The elephant in the room of porn reveals an opportunity for female empowerment that usually goes begging. For as soon as a woman in this situation accepts that she, too, would benefit from some internal work, a course of positive action appears.

By consciously and willingly opening a dialogue with her own sexual fears she allows them to rise to the surface where they can be addressed. Our society’s ingrained sexual negativity has bred generations of women afraid of being branded with what is perhaps our worst epithet: slut.

Acceptance

The accepting and releasing of sexual wounds slowly brings the woman into a new and healthier relationship with herself. This ultimately forces her partner into a choice: shape up or ship out. Again this happens through the agency of like-attracts-like. By shifting to a healthy connection with her own sexuality she alters her fundamental sexual resonance with her porn-using partner. To maintain the relationship he must realign with her through facing his own sexual issues.

Otherwise they will experience ‘falling out of love’, like a once well-tuned radio slowly drifting out of tune. Actively driving one’s relationship to a make-or-break situation may seem a high-risk strategy. It’s actually a win-win situation for the woman. She either forces her partner to address his porn use or makes space in her life for a new man with a healthier attitude to sex.

Stigma

The stigma and shame surrounding all sexual dysfunction, including porn use, make it easier for men to remain in denial about the negative impact of their habit rather than to undertake a healing journey.
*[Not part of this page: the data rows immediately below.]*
Computed values

compound, space group, system, method, remark, result
Σ19 (532)[-111] symmetric tilt grain boundary in L12 Al3Sc, -, -, r²SCAN, -, smallest distance between two Al atoms 2.59 Å; shortest aluminum-scandium distance 2.76 Å; smallest distance between two Sc atoms 3.68 Å
"AlMe3 adsorbed on TiN(111), with a full layer of NH in the places of the next N", -, "molecular adsorption, coverage 1.08 nm⁻²", r2SCAN+rVV10, not checked against measurements; an idealized termination, energy of adsorption from one-half of an isolated hexamethyldialuminum molecule -0.44 eV
beta-silicon nitride, -, "rhenium-on-silicon substitution, spin state with total moment 0 μB for defect charge -1 and 1 μB for defect charge -2, metastable form of the defect at charge -2", HISS, one charge is never the lowest (negative U); such values missed their lab check, "vertical emission energy for recombination of a conduction band electron with the defect in charge state -1 0.20 eV; E_opt (vertical), electron photoionization to the conduction band from charge -2 1.97 eV; vertical luminescence energy for valence-band hole capture, initial defect charge -2 4.66 eV; vertical excitation energy from the VBM to the defect level, initial charge state -1 6.43 eV"
Mo(110)-(2×1) with 0.5 ML of O in threefold hollow sites, -, "surface Mo atom (bonded to 2 O and 10 Mo, and to Ru of the adsorbate; 1.1 Å below the adsorbate-free surface's top heavy atom) beside intact adsorbed (benzene)(1,3-cyclohexadiene)ruthenium, coverage = 0.89/nm2", PBEsol ΔSCF on r2SCAN+rVV10 geometries, "its lab check passed, but had no case like this; partly dissociated, with a bond stretched by over 18%; at best metastable, as a reacted form is lower", Mo 3d5/2 core-electron binding energy (CEBE) from EF on a scale anchored to one measured line 228.14 eV; Mo 3d5/2 CLS relative to the substrate component 0.24 eV
"amorphous WO₃ with an OH density of 4.1 nm⁻², as a model of native W oxide", -, "reaction O-H* + MoO2Cl2 → O-MoO2Cl* + HCl at a full inhibitor layer of acetic acid (bound by AcOH + OH* → C2H3O2* + H2O; 3.4 per nm²), 10 Pa gas pressure, 1.46 nm² cell", transition-state theory on HSE06-D3(BJ)//r2SCAN+rVV10, not checked against measurements; one patch of a glass that a learned potential made; with estimated vibrations, log10 k in s⁻¹ for the product desorption step at 400 °C 13.1
the gas-phase reaction Al(SiH3)3 → Al(SiH3)2 + SiH3, -, -, PBE0-D3(BJ), -, "r(Al-Si), leaving ligand, reactant geometry 2.458 Å; total Wiberg-Mayer bond index to the leaving ligand 0.97; relaxed force constant of the breaking bond 126 N/m; Bader charge of the leaving ligand in the reactant -0.63 e; electronic dissociation energy to frozen fragments 282 kJ/mol"
gaseous Sn(OMe)4, -, name: tetramethoxotin, ωB97X-D3(BJ), -, q_Hirshfeld(Sn) 0.80 e; partial charge on each coordinated methoxy group in the Hirshfeld scheme -0.20 e
isolated neutral O–Sr diatomic system, -, "lowest-lying state found, measured from the free-atom dissociation limit", scalar-relativistic MP2, not checked against measurements, interatomic potential at 1 Å 42.29 eV; interatomic potential at 1.1 Å 23.99 eV; interatomic potential at 1.2 Å 13.11 eV; interatomic potential at 1.3 Å 6.365 eV; interatomic potential at 1.4 Å 1.985 eV; interatomic potential at 1.5 Å -0.909 eV
Mg_Al defect 4.4 Å beneath the Al/Ir-terminated (110) surface of IrAl, -, -, rev-vdW-DF2, this method missed its lab check on pure metals, substitutional energy of Mg at the Al site (μ_Mg and μ_Al from the pure solids) 0.75 eV
gas-phase dissociation BMe2(NCO)⁺ → BMe(NCO)⁺ + CH3, -, -, ωB97M-V//ωB97X-D3(BJ), not checked against measurements, dissociation energy at 0 K 0.61 eV
the gas-phase reaction TeH(hmds) → TeH + hmds, -, hmds: bis(trimethylsilyl)amido, a collision-limit estimate on CCSD(T)//PBE0-D3(BJ), not checked against measurements; spin-orbit coupling is treated only roughly, "log10(k∞,max/s⁻¹) at 200 °C -7.2; log10(k∞,max/s⁻¹) at 300 °C -2.8; log10(k∞,max/s⁻¹) at 400 °C 0.4"
Ti2AlN, P63/mmc, "H migration by the interstitial mechanism, no tunneling, in the fastest direction, within the (001) plane", r2SCAN+rVV10 + harmonic transition-state theory on rescaled r2SCAN geometries and vibrations, not checked against measurements, log10 of the diffusion coefficient in m²/s at 100 °C -12.4; log10 of the diffusion coefficient in m²/s at 400 °C -9.7; log10 of the diffusion coefficient in m²/s at 800 °C -8.5; diffusion activation energy Q (from the slope of the Arrhenius plot at 400 °C) 0.44 eV; log10 of the diffusion pre-exponential factor D0 (m²/s) at 400 °C -6.4
amorphous Si4O5N2, -, "reaction Si-O + NH3 → Si-NH2 + H-O of one molecule with one Si-O bond, at one 1.61 Å bond picked as typical, with the attacked Si bonded to 3 O and 1 N, and the leaving O to 2 Si at an angle of 131° to the bond, in the product", r2SCAN+rVV10, a learned potential made the glass; the attacked bond doesn't fully break, Bader charge on Si at the site of attack 3.20 e; AIM charge on the departing oxygen atom -1.48 e; Bader charge on the N atom of the molecule -1.62 e; partial charge (Bader) on the transferred H 0.66 e
"Ir(111), with a quarter layer of O in fcc hollows (2×2)", -, "C atom (bonded to 4 C) of intact adsorbed dicobalt hexacarbonyl tert-butylacetylene, coverage 0.98 per nm²", PBEsol ΔSCF on r2SCAN+rVV10 geometries, "its lab check passed, but had no case like this; at best metastable, as a reacted form is lower", C 1s core-electron binding energy (CEBE) from EF on a scale anchored to one measured line 285.09 eV
amorphous-phase InGaZnO₄, -, "Ga atom (neighbours O at 1.81, 1.83 and 1.86 Å; H at 1.63 Å; nearest metal Zn at 2.69 Å; 1.63 Å from the defect) at an O vacancy holding one H (charge +1; as H on metal; the missing O was bonded to 1 In, 1 Ga and 1 Zn; nearest metals Zn at 2.0 Å, Ga at 2.0 Å, In at 2.5 Å, Ga at 2.7 Å and Ga at 3.1 Å)", r²SCAN, such values missed their lab check; a learned potential made the glass, ⁷¹Ga quadrupole coupling C_Q (eQV_zz/h) -13.2 MHz; quadrupole asymmetry parameter η 0.20
OH-terminated amorphous TiO₂ (4.1 groups/nm²) bearing Ru(dmbd)(CO)₂* formed from Ru(dmbd)(CO)₃ by CO elimination, -, "reaction Ru(dmbd)(CO)2* + H2 → RuH(CO)2(dmbd·H)* (and then RuC8H12O2 leaves to the gas), A = 1.46 nm² per cell", r2SCAN+rVV10, not checked against measurements; a lower path may exist; one patch of a glass that a learned potential made; the saddle may be that of another motion, activation barrier from the adsorbed state 1.00 eV; ETS − E(separated reactants) 0.75 eV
monoclinic HfO2 (space group P21/c), W on Hf's site, charge -2, spin 1, about C1 symmetry, nucleus: Hf with 7 O at 2.04 to 2.32 Å, 2.87 Å from the atom with the most spin; r2SCAN on HSE06 geometries (remark: this charge is never the stable one); ∫(ρ↑ − ρ↓) dV over the atom's Voronoi cell: -0.052 electrons
amorphous In-Ga-Zn oxide (In:Ga:Zn = 3:1:2), O atom (of a hydroxyl; neighbours Zn at 2.01 Å (which has 6 O), In at 2.18 Å (5 O), In at 2.36 Å (6 O); H at 0.967 Å; 0.97 Å from the defect) at interstitial H (charge +1; as a hydroxyl; nearest metals Zn at 2.4 Å, In at 2.5 Å, Ga at 2.6 Å, Ga at 2.9 Å and In at 2.9 Å), 1 eV broadening, energy scale calibrated to ZnO's measured peak; LAK with a full core hole on r2SCAN geometries (remark: not checked against measurements; a learned potential made the glass; includes a lasting rearrangement of the glass); absolute height of the 1st of 2 peaks in the oxygen K-edge absorption spectrum: 1.11 Mb; peak absorption cross section at the oxygen K edge (2nd peak out of 2): 0.91 Mb
AlN in the flat-layer P6_3/mmc-type hexagonal structure (planarity imposed), with Zn on 25% and Zr on 25% of cation sites, zero pressure, one Al24Zn12Zr12N48 SQS; r2SCAN (remark: not checked against measurements); energy above the wurtzite phase: 132.1 meV per formula unit
SiH3CH3* → SiH2CH3* + H* on the Si-terminated tetragonal MoSi2(112) surface; r2SCAN+rVV10//rev-vdW-DF2 (remark: the same calculation in rev-vdW-DF2 missed its lab check); forward activation barrier from the adsorbed reactant: 0.36 eV; TS energy vs. gas-phase reactant: 0.05 eV
a-InGaZnO4 (cooling rate 3 K/ps), Zn atom (bonded to 4 O; to 5 O without the defect; 2.32 Å from the defect) at an O vacancy (charge +2; the missing O was bonded to 1 In, 1 Ga and 2 Zn; nearest metals Zn at 2.1 Å, Zn at 2.3 Å, In at 2.5 Å, Zn at 3.0 Å and Ga at 3.1 Å); r2SCAN (remark: not checked against measurements; a learned potential made the glass; includes a lasting rearrangement of the glass; without the cell's charged background, about 0.2 eV higher per unit of positive charge; with the core hole its sign may differ); initial-state Zn 1s core-level shift (CLS) from the mean Zn binding energy in the defect-free film: 0.43 eV; initial-state Zn 1s core-level shift (CLS) from the same atom's binding energy in the pristine structure: 0.49 eV
amorphous In2O3 (a-In2O3), In atom (bonded to 5 O and 1 H; to 6 O without the defect; 1.96 Å from the defect) at an O vacancy holding two H (charge +2; as one H on metal and a hydroxyl; the missing O was bonded to 4 In; nearest metals In at 2.0 Å, In at 2.1 Å, In at 2.7 Å, In at 2.8 Å and In at 3.8 Å); HSE06 on r2SCAN geometries (remark: such values missed their lab check, which had only other elements; a learned potential made the glass); quadrupole coupling constant C_Q of ¹¹⁵In: -227 MHz
diffusion of the interstitial H along the Σ3 (111)[1-10] symmetric tilt grain boundary in CsCl-type NiAl; PBEsol (remark: not checked against measurements); barrier height for diffusive migration along [1-10]: 0.83 eV; barrier height for diffusive migration along [11-2]: 0.83 eV; migration barrier along the easiest direction, referenced to bulk: 0.27 eV; migration barrier in the easiest direction minus the bulk's, plus the segregation energy: -0.35 eV
OH-terminated amorphous SiO2 (4.1 OH nm⁻²), O atom (in a molecule with no bond to the surface; bonded to C and Si; one of 4 alike) of intact adsorbed Si(OEt)4, 0.69 nm⁻² coverage; HSE06 ΔSCF on r2SCAN+rVV10 geometries (remark: its lab check passed, but had no case like this; one small patch, and a learned potential made the glass; the surface is metastable, as it has a lower form); binding energy E_b of the oxygen 1s level with respect to the vacuum level of the surface without adsorbates (calibrated to one measured line): 537.91 eV; O 1s binding energy shift relative to the substrate peak: -0.26 eV
Ru(0001) with 1 ML of H in fcc sites, surface Ru atom (bonded to 3 H and 9 Ru, and to Br of the adsorbate; 0.1 Å above the adsorbate-free surface's top heavy atom) beside reacted Br2 (split into 2 × Br (on Ru)), 0.99 nm⁻² coverage; RPBE ΔSCF on r2SCAN+rVV10 geometries (remark: other products may be lower); E_B(Ru 3d5/2) (E_F = 0, calibrated to one experimental line): 279.96 eV; Ru 3d5/2 binding energy shift relative to the substrate peak: -0.04 eV
O vacancy near the interface of amorphous Al2O3 on bixbyite In2O3(001), 0.1 Å into the bixbyite In2O3 from interface 2, total charge +1, reaction: H in the O vacancy → the vacancy + H on a nearby anion; HSE06 (remark: one path at one site in one model; may include a change elsewhere in the stack; not checked against measurements); E_a (forward): 1.47 eV; backward barrier: 1.98 eV; reaction energy (negative = exothermic): -0.51 eV
titanium nitride (space group Fm-3m, No. 225), large two-dimensional adatom island on the (100) face, unreconstructed, Wulff construction at 0 K using steps along [010] and [011]; RPBE on rescaled PBEsol geometries (remark: the same calculation in r2SCAN+rVV10 missed its lab check); island shape anisotropy (largest width over smallest width): 1.41; total length of steps along [010], normalized to the island perimeter: 100 %; total length of steps along [011], normalized to the island perimeter: 0.0 %
the reaction CCCC* → CCC* + C* on Ru/Si-terminated CsCl-type RuSi(110); harmonic transition-state theory on rev-vdW-DF2 (remark: this method missed its lab check on barriers; the surface itself rearranges); log10 of the forward rate constant in s⁻¹ at 200 °C: -2.7; log10 of the forward rate constant in s⁻¹ at 300 °C: 0.1; log10 of the forward rate constant in s⁻¹ at 400 °C: 2.0; base-10 logarithm of the per-site reverse rate constant in s⁻¹ at 300 °C and unit coverages: 0.7
gaseous TiEt2; ωB97M-V//PBE0-D3(BJ); relative energy of the broken-symmetry singlet (triplet = 0): 29.6 kJ mol⁻¹
*CH3CNHCH → *CH3CNHC + *H over Rh(111); rev-vdW-DF2 (remark: this method missed its lab check); forward activation barrier from the adsorbed reactant: 0.76 eV
4H-silicon carbide, boron-oxygen pair (B_C–O_i), 4H polytype, charge -1, Cs symmetry, atom: the defect's O, with 1 B and 2 Si as neighbours; r2SCAN; largest wavenumber from the one-atom partial Hessian (rest of the lattice frozen): 1068 cm-1; Einstein wavenumber along the intermediate principal axis (all other atoms fixed): 529 cm-1; single-atom vibrational frequency in the softest direction with all other atoms frozen: 210 cm-1
substrate-free ultrathin film of anatase-type TiO2 (parent space group I41/amd, (112) orientation, 6 cation layers), 1 substitutional (NH)_O per 29 Å² of each surface; LDA on r2SCAN+rVV10 geometries (remark: not checked against measurements; sensitive to the arrangement of H); absolute value of the vacuum-level discontinuity across the film: 0.01 eV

Women are usually much more adept than men at the kind of emotional rewiring necessary to shift from distortion and disconnection to engagement and empowerment, whether it’s regarding sexuality or any other aspect of the human psyche.

The wives and partners of porn users don’t have to be passive victims of porn. They can become a powerful agency in the war against it. They can actively create an environment where sexual dysfunction is openly acknowledged and addressed—and, in the process, shoo the elephant out of the room of porn.